### Work to complete
The answer must consist only of the lines from the line with "potential 6.55 eV" to the line with "potential 5.73 eV", both included, exactly as they stand below.
((
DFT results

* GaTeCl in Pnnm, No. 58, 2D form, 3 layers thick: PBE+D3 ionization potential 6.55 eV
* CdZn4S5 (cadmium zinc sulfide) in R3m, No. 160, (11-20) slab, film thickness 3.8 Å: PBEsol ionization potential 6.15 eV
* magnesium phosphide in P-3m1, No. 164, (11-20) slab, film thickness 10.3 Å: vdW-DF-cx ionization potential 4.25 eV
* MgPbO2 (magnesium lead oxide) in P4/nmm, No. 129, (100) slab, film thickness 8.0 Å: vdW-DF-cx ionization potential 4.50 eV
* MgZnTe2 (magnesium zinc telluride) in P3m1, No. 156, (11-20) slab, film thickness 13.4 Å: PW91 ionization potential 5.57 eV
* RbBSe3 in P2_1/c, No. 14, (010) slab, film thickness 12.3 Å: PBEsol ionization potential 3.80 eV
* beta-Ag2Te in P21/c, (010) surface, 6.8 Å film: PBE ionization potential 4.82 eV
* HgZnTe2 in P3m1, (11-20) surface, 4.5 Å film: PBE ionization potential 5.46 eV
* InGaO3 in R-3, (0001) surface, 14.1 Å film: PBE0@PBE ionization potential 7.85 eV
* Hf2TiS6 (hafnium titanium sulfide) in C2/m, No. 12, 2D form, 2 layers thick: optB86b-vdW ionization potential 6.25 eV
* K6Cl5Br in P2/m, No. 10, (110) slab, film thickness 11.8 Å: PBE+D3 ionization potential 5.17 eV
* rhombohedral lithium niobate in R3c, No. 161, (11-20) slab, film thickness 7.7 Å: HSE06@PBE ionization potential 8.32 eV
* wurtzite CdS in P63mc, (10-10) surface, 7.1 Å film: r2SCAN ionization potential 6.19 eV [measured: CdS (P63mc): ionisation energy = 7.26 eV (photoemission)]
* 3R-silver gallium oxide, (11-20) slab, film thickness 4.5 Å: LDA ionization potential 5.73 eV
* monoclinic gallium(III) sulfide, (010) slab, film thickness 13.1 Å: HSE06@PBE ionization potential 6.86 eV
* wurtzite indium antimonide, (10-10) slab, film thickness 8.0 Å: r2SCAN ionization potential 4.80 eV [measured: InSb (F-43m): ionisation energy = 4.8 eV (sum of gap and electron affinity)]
))
((
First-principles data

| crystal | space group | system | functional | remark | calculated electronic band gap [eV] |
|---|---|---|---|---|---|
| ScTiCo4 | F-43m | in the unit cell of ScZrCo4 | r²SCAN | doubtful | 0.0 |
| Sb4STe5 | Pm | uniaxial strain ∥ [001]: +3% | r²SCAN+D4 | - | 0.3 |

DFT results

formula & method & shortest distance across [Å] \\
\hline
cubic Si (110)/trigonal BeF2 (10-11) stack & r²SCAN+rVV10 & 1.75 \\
))
### Task result
* GaTeCl in Pnnm, No. 58, 2D form, 3 layers thick: PBE+D3 ionization potential 6.55 eV
* CdZn4S5 (cadmium zinc sulfide) in R3m, No. 160, (11-20) slab, film thickness 3.8 Å: PBEsol ionization potential 6.15 eV
* magnesium phosphide in P-3m1, No. 164, (11-20) slab, film thickness 10.3 Å: vdW-DF-cx ionization potential 4.25 eV
* MgPbO2 (magnesium lead oxide) in P4/nmm, No. 129, (100) slab, film thickness 8.0 Å: vdW-DF-cx ionization potential 4.50 eV
* MgZnTe2 (magnesium zinc telluride) in P3m1, No. 156, (11-20) slab, film thickness 13.4 Å: PW91 ionization potential 5.57 eV
* RbBSe3 in P2_1/c, No. 14, (010) slab, film thickness 12.3 Å: PBEsol ionization potential 3.80 eV
* beta-Ag2Te in P21/c, (010) surface, 6.8 Å film: PBE ionization potential 4.82 eV
* HgZnTe2 in P3m1, (11-20) surface, 4.5 Å film: PBE ionization potential 5.46 eV
* InGaO3 in R-3, (0001) surface, 14.1 Å film: PBE0@PBE ionization potential 7.85 eV
* Hf2TiS6 (hafnium titanium sulfide) in C2/m, No. 12, 2D form, 2 layers thick: optB86b-vdW ionization potential 6.25 eV
* K6Cl5Br in P2/m, No. 10, (110) slab, film thickness 11.8 Å: PBE+D3 ionization potential 5.17 eV
* rhombohedral lithium niobate in R3c, No. 161, (11-20) slab, film thickness 7.7 Å: HSE06@PBE ionization potential 8.32 eV
* wurtzite CdS in P63mc, (10-10) surface, 7.1 Å film: r2SCAN ionization potential 6.19 eV [measured: CdS (P63mc): ionisation energy = 7.26 eV (photoemission)]
* 3R-silver gallium oxide, (11-20) slab, film thickness 4.5 Å: LDA ionization potential 5.73 eV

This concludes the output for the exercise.